Friday, 1 March 2019

Late February Weekend in Haworth, Brontë Country

Last Sunday the weather here in Yorkshire was incredibly nice for this time of the year. I wouldn't be surprised if it was the warmest and sunniest February day on record. I must admit it was a bit shocking, and I wasn't sure what to make of it, but the truth is that it was a stunningly beautiful late winter/early spring day. And I was so grateful to be able to pay my first visit of the year to Haworth, the place where I need to go to as often as I can; the place where my heart tells me to go to; the place where my soul finds respite and my mind inspiration for everything I do/want to do in my life; this is where my home will be in a not so distant future, I hope.
There was a lot I wanted to fit in a still short winter day: a walk on the moor; a visit to Brontë Parsonage where a new exhibition opened at the beginning of the month; a look around the Main Street shops, and a hearty meal and relaxing moment in one of the village's cosy haunts before I headed back to Leeds. And of course, a bit of photography, too.
I came to Haworth very light with only my iPhone for a camera.
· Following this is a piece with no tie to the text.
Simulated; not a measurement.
{"formula": "Ba3Ag2In", "space_group": "Cmmm", "property": "orbital make-up of the electronic states", "method": {"name": "r²SCAN, with Löwdin's projections of the states", "program": "our DFT code", "known_error": "In our tests on 61 crystals, our DFT code and VASP agreed within 0.05 eV on a centre and 1 point on a share nine times in ten, but another choice of orbitals often changes a share by 10 to 60% of itself, and typically moves a centre by 0.1 eV, or by 0.3 for an early metal's d and 0.7 for a metal's p."}, "notes": ["Our DFT code projects the states on free atoms' orbitals, made orthogonal by Löwdin's method, and our own script averages over energy, so counts and shares are approximate.", "A shell's centre is the mean energy of the middle 80% of its filled states, over all its element's atoms, and its marks are the means around their 10% and 90% points. Its count includes its share of the bonds, so a formally empty shell has one too.", "Energies are from the Fermi level, and states are counted down to −12 eV, or −17 for Ba 5p, In 5s and In 5p. A shell may have gaps between its marks, so its centre is a mean and needn't be a level. Weight in a distant band can pull a mark far out, and the centre too.", "Densities of states are of both spins, and are converged to about 5%, except beside narrow peaks and in dips. Those at the Fermi level are averaged over about 0.1 eV, so beside a steep edge they take in its tail.", "The rest of the states lies in shells that aren't named, such as most elements' outer s, or in no orbital, as between the atoms. Most metals' empty p shells aren't projected on, so their neighbours' counts and shares take in part of that weight.", "The empty d shell of Ba is projected on for the shares, and not for the counts.", "The d shell of Ba is wide enough to take in part of the neighbours' states, so its weight at the Fermi level can be too high.", "These states are calculated without spin–orbit coupling, which would split Ba 5p and In 5p."], "values": {"filled_shells": {"Ba 5p": {"electrons_per_atom": 6.0, "centre_eV": -14.25, "lower_mark_eV": -14.6, "upper_mark_eV": -14.0}, "Ag 4d": {"electrons_per_atom": 9.9, "centre_eV": -4.74, "lower_mark_eV": -4.9, "upper_mark_eV": -4.6}, "In 5s": {"electrons_per_atom": 1.7, "centre_eV": -5.0, "lower_mark_eV": -5.7, "upper_mark_eV": -3.4}, "In 5p": {"electrons_per_atom": 3.1, "centre_eV": -0.9, "lower_mark_eV": -4.7, "upper_mark_eV": -0.2}}, "states_at_the_fermi_level_per_eV_per_atom": 0.63, "mean_states_per_eV_per_atom_in_ranges_from_the_fermi_level": {"−1.5 to 0 eV": 0.54, "−0.3 to 0 eV": 0.58, "0 to 0.3 eV": 0.71, "0 to 1.5 eV": 0.8}, "shares_at_the_fermi_level_percent": {"Ba 5d": 53, "In 5p": 22, "Ag 4d": 1, "In 5s": 1, "the rest": 23}, "states_at_the_fermi_level_per_eV_per_atom_of_its_element": {"Ba 5d": 0.67, "Ag 4d": 0.022, "In 5s": 0.037, "In 5p": 0.81}}, "structure": {"cell": {"a": 5.924, "b": 17.716, "c": 4.081}, "sites": [["Ba", "2a", 0, 0, 0], ["Ba", "4i", 0, 0.3299, 0], ["Ag", "4j", 0, 0.161, 0.5], ["In", "2c", 0.5, 0, 0.5]], "relaxed_in": "r²SCAN", "starting_structure": "a calculated one from the Alexandria database"}, "ground_state": {"method": "r²SCAN", "program": "our DFT code", "energy_above_hull_meV_per_atom": 38, "magnetic_order": "none"}, "notes_on_the_results": {"notes": ["Within 1.5 eV of the Fermi level the density of states, per eV and atom and averaged over about 0.1 eV, is highest (1.16) at +1.15 eV. It stays above half of that from −0.13 to +1.38 eV. Within 1.5 eV of the Fermi level it is lowest (0.16) at the lower end of that range."]}, "run_times": {"this_property": ["Our DFT code, r²SCAN single point with density of states, 2 runs (6 atoms, 441 k-points, 2,304-point k-mesh for the density of states): 30 to 35 s each on 16 vCPUs (AMD EPYC).", "Of these, the runs added for the analysis of the shells (methods run: r²SCAN) used 9.3 vCPU-minutes.", "Of these, the runs added for the analysis of the Fermi level (methods run: r²SCAN) used 8.0 vCPU-minutes.", "A calculation may also rest on runs that weren't added for it."]}}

It felt so good and liberating to walk around without the heavy weight of my DSLR. I kept my backpack as light as possible as well. 
Here are the photos I've chosen to share as my favourites of the day.

Delightful crocuses in the churchyard were a must to include in a photo.

It was a snowdrop time and the snowdrops made the churchyard look ethereally pretty. 

Church Lane bathed in the mellow February sunlight.

Detail from Mr Patrick Brontë's room at the Parsonage. This year marks 200 years of Patrick's appointment as a perpetual curate of Haworth, and to celebrate this there is an exhibition at the Parsonage under the name "In Sickness and in Health".

The kitchen, which was the heart of home life at the Brontë Parsonage.

Branwell's room, an ingenious and moving installation created for Branwell's bicentenary two years ago. I was pleased to see it still in place for a third year running.
Path to Oxenhope taken from the junction of two paths the other path leading to the right on to Penistone Hill, part of Haworth Moor.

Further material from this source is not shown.